WORK TASK: According to the text about the digital preservation report, in what year did the Library of Congress launch the "Preserving State Government Information" initiative?

TEXT:
_____

UNC professor authors State Government Digital Preservation Report for the Library of Congress
CHAPEL HILL - Dr. Christopher (Cal) Lee, associate professor at the University of North Carolina at Chapel Hill's School of Information and Library Science (SILS), has completed a report to the Library of Congress (LOC) about the LOC's extensive initiative to support the preservation of digital state government records and publications around the country.
The National Digital Information Infrastructure and Preservation Program (NDIIPP) of the Library of Congress began in 2000, with the goal of developing a national strategy to preserve digital content, especially information that is created in digital form only, for current and future generations. Lee's report, "States of Sustainability: A Review of State Projects Funded by the National Digital Information Infrastructure and Preservation Program (NDIIPP)," focuses on NDIIPP’s "Preserving State Government Information" initiative, which LOC launched in 2005 with a series of workshops involving all 50 states and three territories to discuss preservation of digital information from state governments. NDIIPP then funded four multi-state projects: Persistent Digital Archives and Library System (PeDALS), A Model Technological and Social Architecture for the Preservation of State Government Digital Information (MTSA), Geospatial Multistate Archive and Preservation Project (GeoMAPP) and the Multi-State Preservation Partnership (MSPP).

_____

EXTRACTED DATA:
crystal  case  method  remark  result
a 3-atom Cu cluster on TiN(111), with a full layer of O in the places of the next N, and H on one O in three  lowest form found, unreacted with the surface  r²SCAN+rVV10  this method missed its lab check; the intact adatom is only metastable; an idealized termination  island binding energy per atom with respect to well-separated adatoms (> 0 if bound) 1.09 eV; E_(N−1) + E_1 − E_N (adsorbed clusters and isolated adatom) 1.85 eV
a 6-atom Ni cluster on Si(111), with one CH3 on each top Si atom  lowest form found, unreacted with the surface  r²SCAN+rVV10  this method missed its lab check; an atom lies within the surface; may include a change of the surface itself; includes the cost of raising sunken adatoms to the surface; a larger cell may hold a lower, longer shape; rests on an intact structure that is metastable against reacting with the surface; the flat form isn't level  island binding energy per atom with respect to well-separated adatoms (> 0 if bound) -0.19 eV; E_(N−1) + E_1 − E_N (adsorbed clusters and isolated adatom) -1.17 eV
a 2-atom Sn cluster on α-cristobalite SiO2(101) with 4.9 F per nm²  lowest form found, unreacted with the surface  rev-vdW-DF2  the same calculation in r2SCAN+rVV10 missed its lab check; the flat form isn't level  island binding energy per atom with respect to well-separated adatoms (> 0 if bound) 1.19 eV; E_(N−1) + E_1 − E_N (adsorbed clusters and isolated adatom) 2.38 eV
a 4-atom Mo cluster on Cu(100)  lowest form found, unreacted with the surface  RPBE  the same calculation in r2SCAN+rVV10 missed its lab check  island binding energy per atom with respect to well-separated adatoms (> 0 if bound) 1.83 eV; E_(N−1) + E_1 − E_N (adsorbed clusters and isolated adatom) 2.74 eV; energy per atom relative to the bulk metal 1.65 eV; binding energy per atom relative to free atoms (positive = bound) 4.01 eV; E_frag (2 + 2 atoms, fragments adsorbed) 1.86 eV
adsorbed antimony cluster of 2 atoms on clean α-Al2O3(0001)  lowest-energy structure found, unreacted with the surface  r²SCAN+rVV10  this method missed its lab check; the flat form isn't level  island binding energy per atom with respect to well-separated adatoms (> 0 if bound) 1.02 eV; E_(N−1) + E_1 − E_N (adsorbed clusters and isolated adatom) 2.04 eV; binding energy per atom relative to free atoms (positive = bound) 2.12 eV
Rh_3 cluster supported on a MoS2 monolayer  lowest-energy structure found, unreacted with the surface  PBEsol  the same calculation in r2SCAN+rVV10 missed its lab check; rests on an intact structure that is metastable against reacting with the surface  island binding energy per atom with respect to well-separated adatoms (> 0 if bound) 0.60 eV; E_(N−1) + E_1 − E_N (adsorbed clusters and isolated adatom) 1.03 eV; energy per atom relative to the bulk metal 2.23 eV; binding energy per atom relative to free atoms (positive = bound) 4.45 eV
a 4-atom W cluster on β-Si3N4(10-10) with 4.5 NH2 and 4.5 NH per nm²  lowest form found, unreacted with the surface  rev-vdW-DF2  the same calculation in r2SCAN+rVV10 missed its lab check; may include a change of the surface itself; rests on an intact structure that is metastable against reacting with the surface  island binding energy per atom with respect to well-separated adatoms (> 0 if bound) 3.84 eV; E_(N−1) + E_1 − E_N (adsorbed clusters and isolated adatom) 5.29 eV
In_2 cluster supported on a WSe2 monolayer  lowest-energy structure found, unreacted with the surface  r²SCAN+rVV10  this method missed its lab check  island binding energy per atom with respect to well-separated adatoms (> 0 if bound) 0.30 eV; E_(N−1) + E_1 − E_N (adsorbed clusters and isolated adatom) 0.61 eV; binding energy per atom relative to free atoms (positive = bound) 1.21 eV
Co_2 supported on the 0.25 ML (2×2) phase of hcp-bound O on Ru(0001)  lowest-energy structure found, unreacted with the surface  r²SCAN+rVV10  this method missed its lab check; rests on an intact structure that is metastable against reacting with the surface; the slab's magnetism may be an artefact  island binding energy per atom with respect to well-separated adatoms (> 0 if bound) 0.32 eV; E_(N−1) + E_1 − E_N (adsorbed clusters and isolated adatom) 0.63 eV; binding energy per atom relative to free atoms (positive = bound) 3.74 eV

_____

SOLUTION: 2005